Detective Alex Cross, James Patterson's protagonist from his popular and top-selling US detective novel series, finds his way again to the silver screen. 

The movie, based on the twelfth novel Cross, portrays an impossibly good black American forensic psychologist Dr. Alex Cross (Tyler Perry). Alex Cross is the detective counterpart of Dr. House sans the attitude-- he  is rarely wrong. But one day, Alex Cross finally meets his equal -  a psychotic and highly skilled ex-operative serial killer called Michael "The Butcher" Sullivan (Matthew Fox) who is obsessed with inflicting pain on his victims. And when The Butcher murders Cross' wife in front of him, our hero vows to destroy him. But it's proving to be a tiny bit difficult for him.

Alex Cross' loyal sidekick played by Edward Burns.


Directed by Rob Cohen (The Fast and The Furious), Alex Cross feels like a television cop drama, except that CSI or Law and Order are much more exciting. It's surreal to be inside a cinema and watching on the big screen something that feels absolutely a hundred percent like a TV episode of some cop drama series-- from the screenplay down to the cinematography. It makes you want to reach for the remote control and surf for something better on TV. But since you have, like, a hundred other people watching with you, you politely stay put and watch it. Good thing it can hold your attention until the end.

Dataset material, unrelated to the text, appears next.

oxygen vacancy near the a-Al2O3/a-InGa3Zn2O8 interface (6.7 Å into the amorphous InGa3Zn2O8 from interface 2, total charge +2, reaction: H in the O vacancy + H on a nearby anion → the vacancy + H2) was studied in hybrid DFT (HSE06) (remark: one path at one site in one model; not checked against measurements), where its E_TS − E_FS equals 0.19 eV. Within PBEsol on rescaled r2SCAN geometries, a free-standing 0.81 nm diameter [111] nanowire of Ir (Fm-3m) (24 atoms per repeat) (remark: not checked against measurements) is found to have an excess energy with respect to bulk at 0 K of 1.536 eV atom⁻¹ and an excess energy per unit nominal surface area at 0 K of 3.52 J m-2. Within DFT (r2SCAN), a single O atom inserted into amorphous Al60Ti40 (no ZPVE, mean of per-cell values) (remark: not checked against measurements; for H in metallic glasses such barriers are mostly above the measured ones; a learned potential made the glass) is found to have an E_a per atom for permeation from triplet O2(g) of -3.09 eV and a diffusion barrier of 1.81 eV. A free-standing (110) nanofilm (thickness 2.23 nm) of Mo (Im-3m) (10-atomic-layer-thick film) was studied in PBEsol on rescaled r2SCAN geometries, where its N(E_F) equals 0.703 states/(eV atom). gaseous NiF(acac) (name: (acetylacetonato)fluoronickel) was studied in B2GP-PLYP-D3(BJ)//ωB97X-D3(BJ) (remark: not checked against measurements; the double hybrid and the other functionals disagree; spin-contaminated; an electronic state is unsure), where its vertical electron affinity equals 0.16 eV. Within r2SCAN on HSE06 geometries, W on In's site next to a vacancy of In in InGaZnO4 (P2/m) (Ga and Zn ordered in rows, charge +2, spin 1, on the In site with 6 O at a mean 2.19 Å and the In site with 6 O at a mean 2.19 Å, about C2 symmetry, nucleus: Zn with 5 O at 1.95 to 2.18 Å, 2.04 Å from the atom with the most spin, mean of 2 alike) (remark: the isotropic part lacks core polarization) is found to have an isotropic hyperfine coupling constant of ⁶⁷Zn of -17.2 MHz and a ⁶⁷Zn anisotropic hyperfine constant b (A∥ = a + 2b) of 2.85 MHz. Aniline adsorbed on SiO2(101) (α-cristobalite, OCH3 coverage 4.9 nm⁻²) (1.63 nm² surface unit cell) was studied in transition-state theory on HSE06-D3(BJ)//r2SCAN+rVV10 (remark: not checked against measurements), where its E_a(molecular desorption, 250 °C) in the Arrhenius rate law equals 0.54 eV, its log10[k_des,mol (s⁻¹)] at 150 °C equals 10.4, its log10[k_des,mol (s⁻¹)] at 250 °C equals 11.7, its log10[k_des,mol (s⁻¹)] at 350 °C equals 12.5 and its log10[k_des,mol (s⁻¹)] at 450 °C equals 13.1. Within BEEF-vdW on rev-vdW-DF2 geometries, an ordered monolayer of the thiol C10H5F17S (R-SH → RS* + ½ H2, R = 1H,1H,2H,2H-perfluorodecyl) on bare Au(111) (2.29 molecules per nm², 1 per cell) (remark: not checked against measurements; without the metal adatoms that real thiolates bind; without the herringbone reconstruction) is found to have a monolayer formation energy per molecule from the uncoated substrate and the vapor (negative values favorable) of -0.90 eV. Within r2SCAN+rVV10, wurtzite-type Al0.67Sc0.33N containing Hf at 18.8% of cation sites and charge-balancing cation vacancies at 6.25% of cation sites (stress-free, Al20Sc16Hf9N48 SQS supercell, one configuration) is found to have a static k value perpendicular to the c-axis at fixed strain of 10.81 and a static dielectric constant along c at fixed strain of 30.98. ZrO2:Ca (Pca2₁, 3.12% cation-site substitution, 1.56% of O sites vacant for charge balance) ((111) film, in-plane biaxial strain 0%, a single quasi-random Zr31CaO63 configuration, best (lowest) unconstrained path found for reversing P in 32 f.u.) was studied in DFT (PBEsol) (remark: not checked against measurements), where its ferroelectric switching barrier equals 26.8 meV per formula unit. Within a mean-field microkinetic model on RPBE//rev-vdW-DF2 (worse than guessing on published processes), thermal ALD of CoSi on Co/Si-terminated CoSi(100) from Co(acac)3, then SiH3Cl (doses: 10 Pa for 2 s then 100 Pa for 10 s, with 5 s purges, acac: acetylacetonate) (remark: this model missed its lab check; the model has no sink for the precursor's carbon, so any that stays limits growth; no growth of CoSi; that may be false, as this functional puts deposition too far uphill) is found to have a net areal density of Co atoms added per cycle at 400 °C of 0.00 atoms/nm² and a net areal density of Si atoms added per cycle at 400 °C of 0.00 atoms/nm². Within r2SCAN+rVV10, one HF molecule on free-standing monolayer h-BN with a triangular nine-atom hole (six B and three N) whose 9 rim atoms each carry one H (remark: r2SCAN+rVV10 missed its lab check on the few such cases measured; a lower path may be missing) is found to have a barrier to pass through the sheet from its deepest physisorption well of 0.36 eV and a barrier height from the potential well within the aperture to the top of the permeation energy profile of 0.36 eV. F-doped β-Ga2O3 (C2/m, 2.78% of O sites substituted, 1.6×10²¹ cm⁻³) (periodic neutral impurity centers of C_s symmetry, first shell of 3 Ga with 1 in tetrahedral coordination, pristine r2SCAN lattice vectors, non-SOC calculation) was studied in DFT (r2SCAN) (remark: not checked against measurements; another form is close in energy, and other methods may prefer it), where its VBM energy of the doped crystal relative to the pristine VBM, after alignment at the host cores equals -0.048 eV, its unfolded weight at the valence band edge E_v equals 93 %, its fluorine character of the valence band edge equals 0.1 %, its host-core-aligned shift of the conduction band minimum (CBM) with doping equals -0.138 eV, its Bloch spectral weight of the CB edge equals 99 % and its F character at the bottom of the conduction band equals 0.8 %. Within RPBE//rev-vdW-DF2, cyclo[CCH2CH2CHCHCH2CH2CH]* + O* → cyclo[CCH2CH2CHCHCHCH2CH]* + OH* on Rh(211) (remark: not checked against measurements) is found to have a reaction energy relative to isolated adsorbed species, without coadsorbate interactions of -0.29 eV. An O atom (bonded to 1 In and 3 Zn; 3.62 Å from the defect) at interstitial H (charge -1; as a hydroxyl; nearest metals Ga at 2.5 Å, Zn at 2.7 Å, In at 2.8 Å, Ga at 3.4 Å and Zn at 3.6 Å) in amorphous In-Ga-Zn-O (In:Ga:Zn = 1:1:4) was studied in HSE06 on r2SCAN geometries (remark: such values missed their lab check; a learned potential made the glass; metals trap two of the electrons, and in HSE06 such forms are almost never as stable as charge +1; includes a lasting rearrangement of the glass), where its oxygen-17 quadrupolar coupling C_Q equals 2.46 MHz. Within r2SCAN+rVV10, the band of the symmetric Si-Cl stretch of Cl bonded to Si (one mode per cell) at the reacting site after the step SiH2Cl2(g) → SiHCl2* + H* (at two bonded surface atoms (bare Ge and bare Ge)) on otherwise H-saturated Ge(110) surface (1.4 nm² supercell) (remark: the product may have lower forms) is found to have a vibrational frequency in the harmonic approximation of 517 1/cm and a harmonic vibrational frequency upon H-to-D isotopic substitution of 507 1/cm. Within r2SCAN+rVV10 with spin–orbit coupling, the C_S/V_S complex (vacancy on the opposite side of the layer) in free-standing monolayer 2H-WS2 (remark: such values missed their lab check) is found to have an acceptor ionization energy (-/0) of 1.51 eV, a (-/0) acceptor level below the conduction band of 0.20 eV and a vacuum-referenced (0/-1) charge transition level of -4.21 eV. the Re + Pt system (two neutral atoms in free space) (lowest state identified, spin-unrestricted SCF) was studied in scalar-relativistic r2SCAN, where its total spin squared ⟨S²⟩ at an interatomic distance of 0.45 Å equals 0.75, its total spin squared ⟨S²⟩ at an interatomic distance of 0.5 Å equals 3.76, its total spin squared ⟨S²⟩ at an interatomic distance of 0.6 Å equals 3.76, its total spin squared ⟨S²⟩ at an interatomic distance of 0.7 Å equals 8.76, its total spin squared ⟨S²⟩ at an interatomic distance of 0.8 Å equals 8.76 and its total spin squared ⟨S²⟩ at an interatomic distance of 0.9 Å equals 8.76. Within r2SCAN+rVV10, Ge-alloyed polar Pca2₁ Hf0.5Zr0.5O2 with Ge on 9.38% of cation sites (mechanically free, single Zr15Hf14Ge3O64 SQS, monodomain, long axis as 1, polarization as 3, sign of P taken from the fluorite reference) (remark: not checked against measurements) is found to have a d33,f with in-plane substrate clamping, along c of -5.09 pm/V. Within B2GP-PLYP-D3(BJ)//ωB97X-D3(BJ), the dissociative (e,2e) reaction of gas-phase VOCl leading to neutral VCl and the O⁺ ion (remark: not checked against measurements) is found to have an E_th (thermochemical, 0 K) of 20.34 eV. Within transition-state theory on r2SCAN+rVV10, the reaction Ru(dmbd)(CO)3 → C9H9O3Ru* + H* (by C-H scission; Ru(dmbd)(CO)3 = tricarbonyl(2,3-dimethylbutadiene)ruthenium) at a full inhibitor layer of trimethoxy(propyl)silane (bound by Si(nPr)(OMe)3 → SiC6H15O3* + ½ H2; 1.9 per nm²) on clean Ru(0001) (cell footprint 1.57 nm², gas pressure set to 10 Pa) (remark: not checked against measurements; an unconfirmed saddle; the inhibitors move aside, over an unknown barrier; with estimated vibrations) is found to have a k_B T² d ln k/dT for the reaction from the adsorbed state at 250 °C of 1.40 eV, a log10 of the pre-exponential factor for the reaction from the adsorbed state in s⁻¹ at 250 °C of 11.7, a log10 k_fwd (k_fwd in s⁻¹, adsorbed reactant) at 250 °C of -1.7, a log10(k_rev/s⁻¹) at 250 °C of 5.1 and a log10 of the reactive sticking probability at 250 °C of -15.8. Within r2SCAN ΔSCF on r2SCAN+rVV10 geometries, a surface In atom (bonded to 5 O, and to O of the adsorbate; 1.7 Å below the adsorbate-free surface's top heavy atom; one of 3 alike) beside the adsorbed product of the step OH* + MeSO3H → O3SMe* + H2O on hydroxylated bixbyite In2O3(111) surface with 3.4 bridging OH groups per nm² (coverage 0.56 × 10¹⁴ cm⁻²) (remark: its lab check passed, but had no case like this; the product may have lower forms) is found to have an E_B(In 3d5/2) − E_B(substrate In 3d5/2) of 0.38 eV, a ΔBE_initial(In 3d5/2) vs. substrate peak of 0.29 eV and an In 3d5/2 core-level shift from the substrate line (final-state part only) of 0.09 eV. gaseous MoO(NH2)2⁺ (doublet, cation of: diamidooxomolybdenum) was studied in ωB97X-D3(BJ), where its ZPE equals 1.503 eV, its lowest harmonic frequency equals 70 1/cm and its largest harmonic wavenumber equals 3594 1/cm. Within r2SCAN+rVV10, a freestanding (001)-oriented film of θ-phase Al2O3 (C2/m, 6 cation layers thick) (indices based on a 11.8 × 2.9 × 5.6 Å unit cell, 2×1 supercell, coverage of 2 H2O per 34 Å² on each side) (remark: not checked against measurements; sensitive to the arrangement of H) is found to have a size of the vacuum-level shift from one face to the other of 0.00 eV and an ionisation potential shift relative to the clean slab (measured from the bulk valence band maximum, averaged over the two faces) of -1.21 eV. the gas-phase dissociation MoCp2Cl → MoCp2 + Cl was studied in r2SCAN-D4//ωB97X-D3(BJ) (remark: not checked against measurements), where its 0 K bond dissociation energy equals 3.56 eV. Within hybrid DFT (HSE06), a pair made of a vacancy on the Sn sublattice and O-site F in cassiterite (SnO2) (ground-state configuration in each charge state) (remark: not checked against measurements) is found to have a lowest diagonal component of the elastic dipole tensor in its principal axes, for charge state -3 and a Fermi level at the valence band edge (positive if it swells the crystal) of 7.8 eV, a middle of the three eigenvalues of the elastic dipole P, charge state q = -3, Fermi level pinned at the VBM, P > 0 for expansion of 11.1 eV and a highest elastic dipole principal value for the defect with charge -3, Fermi level at the top of the valence band (expansion positive) of 14.5 eV. the first intermediate in the aqueous cleavage of the Si-O bond of Si(OH)F2-OSiH3 (a cluster model of SiO2) by two HF (3 further explicit waters, etchant at 1 mol/L, its parts already together, associative path; at this point: adduct) was studied in B3LYP-D4/C-PCM, where its length of the Si–O bond to the leaving group equals 1.669 Å. Within CCSD(T)//ωB97X-D3(BJ), the formation of the POCl2⁺/Cl⁻ ion pair in electron collisions with free POCl3 molecules (remark: not checked against measurements) is found to have an E_th (thermochemical, 0 K) of 8.99 eV. Within r2SCAN-D4//PBE0-D3(BJ), the gas-phase reaction SnCl3(OiPr) → SnCl2(OiPr) + Cl is found to have a bond dissociation enthalpy (BDE) at 298 K of 341.7 kJ mol⁻¹. the gas-phase dissociative electron attachment e⁻ + 1-C6H12 → nPr⁻ + allyl (parent molecule: 1-hexene, allyl: allyl radical) was studied in r2SCAN-D4//ωB97X-D3(BJ) (remark: not checked against measurements), where its E_th (thermochemical, 0 K) equals 2.87 eV. A pair made of C-site O and a C antisite on the Si site in 4H-SiC (4H polytype, charge +2, Cs symmetry, local vibrational mode: the 2nd highest of 2) was studied in PBEsol at r2SCAN's lattice (remark: may lie within the host's longitudinal optical band), where its vibrational frequency in the harmonic approximation equals 1027 1/cm. gaseous HfCl2(OH)2⁻ (doublet, anion of: dichlorodihydroxohafnium) was studied in ωB97X-D3(BJ), where its ZPE equals 0.730 eV, its lowest harmonic frequency equals 48 1/cm and its largest harmonic wavenumber equals 3950 1/cm.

The Butcher is proving be a difficult criminal for Cross.

Alex Cross hasn't got that cinematic feel to it. The story is plain, Dr. Alex Cross is plain in a teddy bear kind of way, and The Butcher looks cartoonish, interesting but not frightening. The characters lack depth and the fight scenes are boring, captured in tight close-up shots, fast and blurry, so you can't get any excitement and tension from the physical power play.

Alex Cross might be more interesting as a novel (I don't know because I have yet to try reading it). But this movie adaptation cannot trigger any sort of mental and emotional excitement. It's a crime thriller without the thrill. It's not boring at all, but it's one of the plainest motion pictures I have ever seen. This might work better as a TV series-- but with this kind of screenplay and direction, even Law and Order would still be more exciting.

Also starring Jean Reno.

2 out of 5 stars
In Philippine Cinemas October 17, 2012











Comments

Unknown said…
But the books were really good. Wahhh ... this is sad.